Speaker
Description
Future Higgs factories provide a clean experimental environment and large Higgs samples, offering a unique opportunity for both precision Higgs measurements and direct searches for additional scalar states. In this talk, I will present a particle-level analysis strategy for Higgs physics based on the More-Interaction Particle Transformer (MIParT), which aims to maximize the use of reconstructed final-state information.

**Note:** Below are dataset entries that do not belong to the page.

{"compound": "monoclinic O6PbTi2", "space_group": "C2/m, No. 12", "system": "neutral vacant O site", "method": "r2SCAN meta-GGA", "ΔM_tot per vacancy [μB]": 0.00}
{"compound": "Ta5Be2As", "space_group": "I4/mcm", "method": "r2SCAN meta-GGA", "bulk modulus B [GPa]": 210}
{"compound": "monoclinic Na3Sb3Sn", "space_group": "Cm, No. 8", "method": "RPBE", "remark": "+1.24 eV on another face", "DFT-RPBE adsorption energy of atomic hydrogen minus that of OH [eV]": 0.77}
{"compound": "orthorhombic ordered Hg0.75Cd0.25Se", "space_group": "Pmn21, No. 31", "method": "HSE06 hybrid DFT", "calculated band-gap energy [eV]": 0.3}
{"compound": "cubic F48Gd7V8Y", "space_group": "Fm-3m, No. 225", "method": "r2SCAN+U", "formation enthalpy [eV per atom]": -3.7}
{"compound": "tetragonal CeIrNSi", "space_group": "P4/nmm, No. 129", "method": "r2SCAN meta-GGA", "maximum magnetic moment on an individual atom [μB]": 0.81, "saturation magnetic polarisation Js [T]": 0.00, "abs((N_↑ − N_↓)/(N_↑ + N_↓)) at EF [%]": 0.00, "FM stabilisation energy against the most favourable competing order [meV per magnetic atom]": -8}
{"compound": "orthorhombic Al9Ca3Pd2", "space_group": "Immm, No. 71", "method": "r2SCAN+rVV10", "theoretical density [g/cm3]": 3.57, "energy of cohesion [eV per atom]": 4.01, "total DOS at the Fermi energy [per eV per atom]": 0.322}
{"compound": "hexagonal La2Ni2Te", "space_group": "P-6m2, No. 187", "method": "r2SCAN+rVV10", "net magnetization [Bohr magnetons per atom]": 0.0}
{"compound": "tetragonal SiTe4Zn2", "space_group": "I-42m, No. 121", "system": "neutral vacant Zn site", "method": "r2SCAN meta-GGA", "ΔM_tot per vacancy [μB]": 1.98}
{"compound": "B3 beryllium telluride", "method": "r2SCAN, without spin-orbit coupling, at 300 K", "conduction-band density of states effective mass [mₑ]": 1.07, "m*_DOS,h [mₑ]": 1.40}
{"compound": "monoclinic SScSe2", "space_group": "P21/m, No. 11", "system": "(001) surface plane", "method": "RPBE", "DFT-RPBE adsorption energy E_ads of H [eV]": 0.42}
{"compound": "tetragonal BeCdSe2", "space_group": "I-42d, No. 122", "method": "the study of doping limits (r2SCAN+rVV10, against HSE06's band edges)", "p-type doping limit relative to the valence band maximum [eV]": -0.43, "n-type pinning energy below the CBM [eV]": 0.26}
{"compound": "MgNbFe4", "space_group": "F-43m", "method": "r2SCAN meta-GGA", "net magnetization [Bohr magnetons per atom]": 1.2}
{"compound": "forsterite (magnesium orthosilicate)", "system": "(010) surface plane", "method": "r2SCAN meta-GGA", "ionization potential (semilocal DFT) [eV]": 7.04, "electron affinity at the semilocal level [eV]": 1.38}
{"compound": "orthorhombic Pt3Ta", "space_group": "Pmmn, No. 59", "system": "(021) surface plane", "method": "r2SCAN+rVV10", "surface energy γ [J/m²]": 2.6}
{"compound": "rhombohedral tetraphosphorus nonaoxide", "space_group": "R-3c, No. 167", "system": "(01-12) surface plane", "method": "r2SCAN+rVV10", "surface energy γ [J/m²]": 0.2}
{"compound": "double perovskite Ba2NbO6Sc", "space_group": "Fm-3m, No. 225", "system": "ion: O, by: vacancy, directions: 3", "method": "a search for hops corrected in HSE06 (with a learned potential, which alone relaxed some or all structures)", "O vacancy migration barrier for 3D diffusion (HSE06) [eV]": 1.04}
{"compound": "Ca2Ge7O16", "space_group": "P-4b2", "method": "PBE0", "formation enthalpy [eV per atom]": -2.0}
{"compound": "tetragonal LaMgSn2", "space_group": "I-42m, No. 121", "system": "compare: mixture", "method": "RPBE", "V_RPBE [Å³ per atom]": 28.47, "RPBE formation energy [eV per atom]": -0.543}
{"compound": "orthorhombic Mg3MoN4", "space_group": "Pmn21, No. 31", "method": "derived from a search for surface states (r2SCAN)", "remark": "may differ on a face or cut of like energy", "fraction of the bulk semilocal band gap retained at the surface [%]": 86}
{"compound": "La2TeI2", "space_group": "R-3m", "system": "(0001) surface", "method": "r2SCAN+rVV10", "surface energy γ [J/m²]": 0.1}
{"compound": "skutterudite rhodium triantimonide", "method": "r2SCAN meta-GGA", "theoretical density [g/cm3]": 7.71, "decomposition energy (negative if stable) [meV/atom]": -65, "energy of cohesion [eV per atom]": 3.71, "total DOS at the Fermi energy [per eV per atom]": 0.00, "observed": "density 7.9 g/cm³ (skutterudite, 298 K, X-ray density)"}
{"compound": "trigonal O15Sr5Ta4", "space_group": "P-3m1, No. 164", "method": "HSE06 hybrid DFT", "calculated smallest direct gap [eV]": 4.51, "observed": "band gap 4.75 eV (hexagonal, powder)"}
{"compound": "Dy2MgSe4 spinel", "method": "r2SCAN meta-GGA", "remark": "4f moments left out", "net magnetization [Bohr magnetons per atom]": 0.0}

I will first discuss its application to hadronic Higgs measurements in $e^+e^- \to ZH$ at $\sqrt{s}=240~\mathrm{GeV}$, where improved jet-flavor discrimination leads to projected precisions of $0.18\%$, $1.07\%$, and $0.52\%$ for $H\to b\bar b$, $H\to c\bar c$, and $H\to gg$, respectively, in the $Z\to \nu\bar{\nu}$ channel, together with sensitivity to $H\to s\bar s$. I will then present its application to the search for a light scalar around $95~\mathrm{GeV}$ in $e^+e^- \to ZS$, focusing on the $S\to \tau^+\tau^-$ and $S\to b\bar b$ final states. Relative to conventional cut-based analyses, the particle-level approach improves the expected statistical precision by factors of about $2.4$ and $1.4$ in the two channels, respectively. These results show that particle-level deep learning can strengthen both the precision and discovery frontiers of Higgs physics.